Role of Descriptive analysis
+ Provide summary measures of typical or average values
+ Present data in a digestible format
+ Provide preliminary insights about the distribution of values for each variable
+ Help detect errors in the coding process
Population (Malhora, 2010)
the complete set of individuals or objects of interest
Sample (Malhora, 2010)
a subset of population from which information is gathered
Parameter (Malhora, 2010)
- true value of a variable
- fixed values referring to the population and are unknown
> It is the same from sample to sample
Sample statistic (Malhora, 2010)
- value of a variable that is estimated from a sample.
- it is hoped to be close to parameter of the population of which the sample is a subset.
Point estimate (Malhora, 2010)
a single value that is obtained from sample data and is used as the best guess of the corresponding population parameter
> It differs from sample to sample
Confidence interval
a range into which the true population parameter will fall, assuming a given level of confidence.
CI = sample statistic +- k * standard error
Standard error parameter (k)
value of desired standard errors for the estimate (ex: k = 1.96 for a 95% CI)
Hypothesis (Hair, 2017)
an unproven supposition that tentatively explains certain facts or phenomena. It is developed prior to data collection.
> Test are designed to disprove null hypothesis.
Null hypothesis
If null hypothesis is accepted, we do not have to change the status quo. If cannot rejecting, conclude that it may be true.
Steps in hypothesis testing (slide)
1) Formulate the hypothesis
2) Decide on test, test statistic
3) Select a significance level
4) Statistical decision (reject or not reject)
5) Conclusion
Test the hypothesis based on 4 factors:
- Type of hypothesis
- Number of variables
- Scale of measurement
- Distribution assumptions
Three types of hypothesis
- Specific population characteristics
- Contrasts / Comparisons
- Associations / Relationships
2 types of Distribution assumptions
Parametric (interval scale, normal bell-shaped distribution) and Nonparametric (nominal and ordinal scale) types of statistic.
Type of scale use what Appropriate statistic: measure of location, spread and statistics technique
- Nominal: mode, none, Chi-square
- Ordinal: median, percentile, Chi-square
- Interval: mean, standard deviation, t-test and ANOVA
Comparing means with Independent vs. Related samples
- Means are from independent samples: (ex: coffee drink of female and male)

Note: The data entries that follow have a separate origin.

Computed values

* NiSi (space group Pmmn): r2SCAN E_form -0.41 eV/atom [measured: NiSi (Pnma): formation enthalpy = -86.3 kJ/mol]
* NiRuCoSi6 (space group P3m1): LDA (remark: doubtful: it includes the strain energy of another functional's geometry) E_form -0.47 eV/atom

Simulation summary

Ti₄Au₄Al₃Tl in No. 215 / vdW-DF-cx / calculated band gap E_g 0.6 eV
Ni₄AuGa₃ in No. 123, neutral antisite gold on the gallium sublattice (site 1 of 3), 32 atoms per supercell, pure elements as reference / HSE (remark: doubtful: it includes the strain energy of another functional's geometry) / E_form 1.2 eV
TiNb₂Mo in No. 216, (1 1 0) slab, slab thickness = 4.5 Å / GGA-PBEsol / γ_surf 2.4 J/m²
Ca2Pd4InSb3 in P-4m2, neutral Sb vacancy (4-fold site), 30-atom cell, from the pure elements / BEEF-vdW (remark: doubtful: it includes the strain energy of another functional's geometry) / E_form 1.3 eV
MnC6N6H8O2 in C2/m / rVV10 / calculated maximum bandgap in the neighbourhood of the Fermi energy 1.779 eV / calculated occupied-unoccupied gap 1.779 eV
ScAl4N5 in Cm / r²SCAN / length of lattice vector a 10.49 angstrom / b 3.151 angstrom / length of lattice vector c 7.769 angstrom
BiGaO₃ in No. 148, oxygen-site sulfur, 1 of 24 replaced / vdW-DF2 (remark: doubtful: it relaxed to a cell whose proportions differ from the given one's by over 8%) / calculated maximum bandgap in the neighbourhood of the Fermi energy 2.472 eV / calculated occupied-unoccupied gap 2.472 eV
CdHg₂STe₂ in No. 5, neutral vacant tellurium site, simulation box of 24 atoms / HSE / calculated maximum bandgap in the neighbourhood of the Fermi energy 2.078 eV / calculated occupied-unoccupied gap 2.078 eV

- Means are from related samples: (ex: coffee drink and milk tea drink of female) Since the sample is the same, it is called a paired sample.
Test statistic
- serves as a decision maker, since the decision to accept or reject Ho depends on its magnitude (how close the sample comes to the Ho)
- an univariate hypothesis test using the t distribution, which is used when the standard deviation is unknown and the sample size is small.
Frequency distribution (Malhora, 2013; Hair, 2017)
- a mathematical distribution whose objective is to obtain a count of the number of responses associated with different values of one variable and to express these counts in percentage terms.
- descriptive statistics are used to accomplish this task.
Role of frequency distribution (Malhotra, 2013)
- Determine the extent of item nonresponse.
- Indicate the extent of illegitimate responses.
- Detect outlier cases with extreme value.
- Indicate the shape of empirical distribution of the variable. By constructing a histogram, we can examine whether the observed distribution is consistent with the assumed distribution.
One-tailed and two-tailed test differences
- It is a one-tailed test because the alternative hypothesis is expressed directionally (<= or >).
- It is a two-tailed test where the alternative hypothesis is not expressed directionally.